Risky decisions which are successful are consider genius.

Risky decisions that fail are considered foolish.

Critics rarely review what happened in the beginning, just what happened in the end.

Don’t worry about the critics. Take good risks and move forward, be fearless.

Remember: the critics are the people without the ideas. Critics only matter AFTER the fact and by that time – they don’t matter.

Opportunity and My Feed Reader

I’m an opportunist. I see opportunity in everything; no matter how big or how small.

My brain works like this; information in, process, then ask what advantage, result, benefit is there in the info? It’s always on.

Thinking this way has been great for business. It allows me to navigate very complex environments. It also helps my customers because it’s transferable. I help them see their opportunites.

The down side to being an opportunist is fear. I am often afraid I might miss an opportunity.
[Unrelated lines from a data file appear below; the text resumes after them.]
Sc1 -0.00048 0.00236 0.00101
Sc2 -0.00121 -0.00029 0.00143
Sc3 -0.01765 -0.02578 0.01347
Sc4 0.01206 0.00042 -0.00897

O24 moved by 0.00081 0.01498 -0.00001
O1 -0.00622 -0.00696 0.00749
O2 -0.00189 0.00125 0.00200
O3 0.00183 -0.00301 -0.00674
O4 -0.00352 -0.00364 0.00062
O5 0.00306 -0.01179 0.00407
O6 0.00096 0.00139 -0.00514
O7 -0.00090 -0.00043 -0.00261
O8 -0.00160 0.00561 -0.00265
O9 -0.00174 -0.00331 -0.00431
O10 -0.00410 0.00991 -0.00047
O11 -0.00064 -0.00145 -0.00422
O12 -0.00062 -0.00039 -0.00016
O13 0.00034 0.00178 0.00297
O14 0.00404 -0.00209 -0.00128
O15 0.00790 0.00185 -0.00619
O16 0.00310 0.00917 -0.00075
O17 0.00913 0.02781 -0.01495
O18 0.01173 -0.01247 -0.01352
O19 -0.02594 0.04908 0.02354
O20 0.00202 0.00409 0.01483
O21 -0.00017 -0.00293 -0.00097
O22 -0.03168 0.02856 -0.03745
O23 -0.00027 0.03323 0.00493
O24 0.04636 -0.65571 0.12609
O25 -0.00631 0.00674 -0.01188
O26 -0.00657 0.00552 -0.00078
O27 0.02791 0.05993 -0.02222
O28 0.00118 -0.01527 -0.01185
O29 0.01803 0.01564 0.01856
O30 -0.00905 0.02554 0.00070
O31 -0.00066 -0.00580 -0.01206
O32 0.01817 0.00917 0.00458
P1 -0.00024 -0.00390 0.00523
P2 -0.00834 0.00204 0.00263
P3 -0.00260 -0.00148 0.00415
P4 0.00001 0.00303 0.00228
P5 -0.00131 0.02103 0.01404
P6 0.00510 -0.01246 0.01430
P7 -0.05520 0.42755 -0.06262
P8 -0.00088 -0.03242 -0.02020
Ca1 -0.00113 -0.00445 -0.00278
Ca2 0.00366 0.00030 0.00108
Ca3 0.00060 -0.00453 0.00247
Ca4 0.00025 0.00992 -0.01223
Ca5 0.00117 -0.02295 -0.00995
Ca6 -0.00147 0.02173 -0.01055
Sc1 -0.00121 0.00274 0.00615
Sc2 -0.00049 0.00026 0.00840
Sc3 0.00688 0.03810 -0.01580
Sc4 0.00130 -0.01556 0.02319

O24 moved by -0.00081 -0.01498 0.00001
O1 -0.00638 -0.00451 0.01176
O2 -0.00515 0.00388 0.01043
O3 0.00106 -0.00280 -0.00323
Each atom of the primitive cell was moved by ±0.03 Å along each axis, together with each atom within 6.44 Å of it, in a supercell of 240 atoms. That took 107,424 supercells. From the force F on a third atom, Φ = −[F(+,+) − F(+,−) − F(−,+) + F(−,−)]/(4h²), where h is the step. The constants were kept for the 77,388 ordered sets of three atoms, the first in the primitive cell, that all lie within that range of one another. They should not depend on the order of the three, and averaging over the orders changed them by 1.10%. They should also sum to zero over any one atom, since moving the whole crystal costs nothing. The cut-off breaks that rule slightly, and restoring it changed them by 0.92%.

#### Widths

A mode decays into two others, or merges with one, at a rate given by the golden rule, and its width is that rate over 2π. The sum runs over a mesh of 144 wave vectors, of which 48 are distinct, with tetrahedra for the conservation of energy. Natural isotopes add a width that doesn't depend on temperature. Widths here are full widths in THz, and a lifetime is τ = 1/(2π × width). These are the optical modes at Γ. The rule fails for a mode that is wider than its frequency, and overstates the isotopes' width in a flat branch. No separate long-range electric term is added to the phonons, so the splitting of longitudinal from transverse optical modes is missing at Γ and rough near it.

| Mode | THz | Width at 100 K | 300 K | 600 K | From isotopes | Lifetime at 300 K (ps) |
| --- | --- | --- | --- | --- | --- | --- |
| 4 | 0.65 | 0.0046 | 0.0183 | 0.0377 | 0.0000 | 8.68 |
| 5 | 0.65 | 0.0052 | 0.0207 | 0.0427 | 0.0000 | 7.67 |
| 6 | 0.67 | 0.0041 | 0.0165 | 0.0339 | 0.0000 | 9.66 |
| 7 | 0.67 | 0.0045 | 0.0179 | 0.0368 | 0.0000 | 8.90 |
| 8 | 1.11 | 0.0036 | 0.0141 | 0.0290 | 0.0000 | 11.2 |
| 9 | 1.12 | 0.0031 | 0.0122 | 0.0250 | 0.0000 | 13.0 |
| 10 | 1.14 | 0.0132 | 0.0530 | 0.1090 | 0.0000 | 3.00 |
| 11 | 1.14 | 0.0124 | 0.0496 | 0.1022 | 0.0000 | 3.20 |
| 12 | 1.35 | 0.0019 | 0.0070 | 0.0144 | 0.0001 | 22.5 |
| 13 | 1.35 | 0.0020 | 0.0075 | 0.0154 | 0.0001 | 21.0 |
| 14 | 1.50 | 0.0128 | 0.0471 | 0.0963 | 0.0027 | 3.19 |
| 15 | 1.51 | 0.0124 | 0.0460 | 0.0941 | 0.0027 | 3.27 |
| 16 | 1.64 | 0.0083 | 0.0323 | 0.0663 | 0.0002 | 4.89 |
| 17 | 1.64 | 0.0083 | 0.0323 | 0.0663 | 0.0003 | 4.89 |
| 18 | 1.68 | 0.0055 | 0.0209 | 0.0428 | 0.0007 | 7.37 |
| 19 | 1.69 | 0.0072 | 0.0277 | 0.0568 | 0.0004 | 5.67 |
| 20 | 1.70 | 0.0076 | 0.0290 | 0.0595 | 0.0003 | 5.42 |
| 21 | 1.87 | 0.0077 | 0.0298 | 0.0612 | 0.0004 | 5.27 |
| 22 | 1.89 | 0.0074 | 0.0282 | 0.0579 | 0.0004 | 5.57 |
| 23 | 2.05 | 0.0214 | 0.0768 | 0.1565 | 0.0008 | 2.05 |
| 24 | 2.06 | 0.0363 | 0.1314 | 0.2678 | 0.0011 | 1.20 |
| 25 | 2.07 | 0.0142 | 0.0513 | 0.1046 | 0.0005 | 3.07 |
| 26 | 2.08 | 0.0289 | 0.1045 | 0.2129 | 0.0007 | 1.51 |
| 27 | 2.14 | 0.0104 | 0.0376 | 0.0766 | 0.0012 | 4.10 |
| 28 | 2.14 | 0.0103 | 0.0376 | 0.0766 | 0.0013 | 4.10 |
| 29 | 2.19 | 0.0140 | 0.0506 | 0.1030 | 0.0006 | 3.11 |
| 30 | 2.20 | 0.0117 | 0.0423 | 0.0862 | 0.0017 | 3.62 |
| 31 | 2.20 | 0.0142 | 0.0516 | 0.1051 | 0.0014 | 3.00 |
| 32 | 2.22 | 0.0185 | 0.0666 | 0.1357 | 0.0005 | 2.37 |
| 33 | 2.25 | 0.0137 | 0.0493 | 0.1005 | 0.0005 | 3.19 |
| 34 | 2.28 | 0.0218 | 0.0780 | 0.1589 | 0.0006 | 2.02 |
| 35 | 2.31 | 0.0170 | 0.0626 | 0.1278 | 0.0021 | 2.46 |
| 36 | 2.32 | 0.0165 | 0.0607 | 0.1241 | 0.0039 | 2.46 |
| 37 | 2.36 | 0.0141 | 0.0524 | 0.1071 | 0.0054 | 2.76 |
| 38 | 2.36 | 0.0142 | 0.0510 | 0.1040 | 0.0021 | 3.00 |
| 39 | 2.44 | 0.0279 | 0.1034 | 0.2113 | 0.0017 | 1.51 |
| 40 | 2.48 | 0.0109 | 0.0406 | 0.0830 | 0.0018 | 3.76 |
| 41 | 2.48 | 0.0119 | 0.0428 | 0.0872 | 0.0017 | 3.58 |
| 42 | 2.51 | 0.0112 | 0.0411 | 0.0840 | 0.0012 | 3.76 |
| 43 | 2.53 | 0.0117 | 0.0439 | 0.0898 | 0.0016 | 3.50 |
| 44 | 2.57 | 0.0134 | 0.0487 | 0.0994 | 0.0010 | 3.20 |
| 45 | 2.57 | 0.0131 | 0.0478 | 0.0974 | 0.0009 | 3.27 |
| 46 | 2.63 | 0.0190 | 0.0679 | 0.1383 | 0.0012 | 2.30 |
| 47 | 2.63 | 0.0183 | 0.0654 | 0.1332 | 0.0011 | 2.39 |
| 48 | 2.66 | 0.0158 | 0.0572 | 0.1165 | 0.0015 | 2.72 |
| 49 | 2.72 | 0.0143 | 0.0512 | 0.1043 | 0.0011 | 3.04 |
| 50 | 2.75 | 0.0128 | 0.0452 | 0.0919 | 0.0014 | 3.42 |
| 51 | 2.86 | 0.0458 | 0.1729 | 0.3540 | 0.0017 | 0.912 |
| 52 | 2.96 | 0.0109 | 0.0404 | 0.0828 | 0.0021 | 3.74 |
| 53 | 2.96 | 0.0108 | 0.0400 | 0.0820 | 0.0026 | 3.74 |
| 54 | 3.02 | 0.0085 | 0.0327 | 0.0673 | 0.0023 | 4.55 |
| 55 | 3.02 | 0.0092 | 0.0348 | 0.0716 | 0.0038 | 4.12 |
| 56 | 3.12 | 0.0490 | 0.1736 | 0.3536 | 0.0044 | 0.894 |
| 57 | 3.18 | 0.0169 | 0.0564 | 0.1143 | 0.0012 | 2.76 |
| 58 | 3.19 | 0.0167 | 0.0558 | 0.1131 | 0.0011 | 2.80 |
| 59 | 3.19 | 0.0153 | 0.0520 | 0.1054 | 0.0016 | 2.97 |
| 60 | 3.23 | 0.0202 | 0.0727 | 0.1483 | 0.0022 | 2.12 |
| 61 | 3.24 | 0.0095 | 0.0348 | 0.0713 | 0.0006 | 4.49 |
| 62 | 3.24 | 0.0096 | 0.0354 | 0.0725 | 0.0002 | 4.47 |
| 63 | 3.45 | 0.0134 | 0.0466 | 0.0947 | 0.0008 | 3.36 |
| 64 | 3.49 | 0.0141 | 0.0498 | 0.1013 | 0.0003 | 3.18 |
| 65 | 3.60 | 0.0278 | 0.0928 | 0.1876 | 0.0007 | 1.70 |
| 66 | 3.62 | 0.0257 | 0.0856 | 0.1732 | 0.0006 | 1.85 |
| 67 | 3.81 | 0.0466 | 0.1505 | 0.3036 | 0.0009 | 1.05 |
| 68 | 3.81 | 0.0381 | 0.1229 | 0.2479 | 0.0008 | 1.29 |
| 69 | 3.82 | 0.0420 | 0.1377 | 0.2783 | 0.0010 | 1.15 |
| 70 | 3.83 | 0.0378 | 0.1224 | 0.2470 | 0.0005 | 1.29 |
| 71 | 3.84 | 0.0391 | 0.1274 | 0.2573 | 0.0007 | 1.24 |
| 72 | 3.84 | 0.0471 | 0.1513 | 0.3050 | 0.0004 | 1.05 |
| 73 | 3.86 | 0.0373 | 0.1360 | 0.2781 | 0.0028 | 1.15 |
| 74 | 3.90 | 0.0557 | 0.1968 | 0.4009 | 0.0109 | 0.767 |
| 75 | 3.91 | 0.0417 | 0.1287 | 0.2583 | 0.0003 | 1.23 |
| 76 | 3.96 | 0.0416 | 0.1318 | 0.2653 | 0.0005 | 1.20 |
| 77 | 3.97 | 0.0421 | 0.1315 | 0.2643 | 0.0004 | 1.21 |
| 78 | 4.02 | 0.0205 | 0.0661 | 0.1334 | 0.0014 | 2.36 |
| 79 | 4.02 | 0.0404 | 0.1269 | 0.2554 | 0.0005 | 1.25 |
| 80 | 4.05 | 0.0443 | 0.1382 | 0.2779 | 0.0002 | 1.15 |
| 81 | 4.12 | 0.0464 | 0.1467 | 0.2954 | 0.0012 | 1.08 |
| 82 | 4.17 | 0.0240 | 0.0751 | 0.1509 | 0.0015 | 2.08 |
| 83 | 4.17 | 0.0221 | 0.0687 | 0.1381 | 0.0015 | 2.27 |
| 84 | 4.19 | 0.0433 | 0.1337 | 0.2685 | 0.0008 | 1.18 |
| 85 | 4.23 | 0.0445 | 0.1417 | 0.2855 | 0.0002 | 1.12 |
| 86 | 4.24 | 0.0280 | 0.0845 | 0.1693 | 0.0019 | 1.84 |
| 87 | 4.27 | 0.0313 | 0.0979 | 0.1969 | 0.0021 | 1.59 |
| 88 | 4.31 | 0.0409 | 0.1269 | 0.2550 | 0.0016 | 1.24 |
| 89 | 4.32 | 0.0402 | 0.1249 | 0.2510 | 0.0023 | 1.25 |
| 90 | 4.36 | 0.0277 | 0.0871 | 0.1752 | 0.0025 | 1.78 |
| 91 | 4.38 | 0.0260 | 0.0807 | 0.1622 | 0.0023 | 1.92 |
| 92 | 4.39 | 0.0201 | 0.0606 | 0.1213 | 0.0029 | 2.51 |
| 93 | 4.41 | 0.0396 | 0.1186 | 0.2375 | 0.0009 | 1.33 |
| 94 | 4.41 | 0.0465 | 0.1434 | 0.2878 | 0.0036 | 1.08 |
| 95 | 4.42 | 0.0379 | 0.1140 | 0.2284 | 0.0011 | 1.38 |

This is where my feed reader comes in.

My feed reader is packed with blogs, 100′s of them. Each one was added because I saw an opportunity in it; an opportunity to improve sales, strengthen my team, find good investments, innovate, meet cool people, and more.

Packed with 100′s of blogs, I can’t get to them all, so I’ve decided to pare it down. To someone like me this is hard. As I determine which to save and which to delete I am reminded why I saved the blog in the first place. There are some good blogs in my reader. This is why it’s hard. I don’t want to delete the blog that could give me that perfect piece of information, the one that is behind the next great opportunity. This is all inspite of the fact I don’t find time to read 90% of the blogs in my reader in the first place.

I know this is silly. It’s just how my mind works.

To get over it and hit delete faster, I’m looking at a thin, streamlined, feed reader as an opportunity, as a way to read more blogs, not less.

All the information in the world does no good if you don’t read it. I ain’t reading much in my feed reader these days. It’s too full and for sure that’s lost opportunity.

Delete . . . ahhh that wasn’t so bad.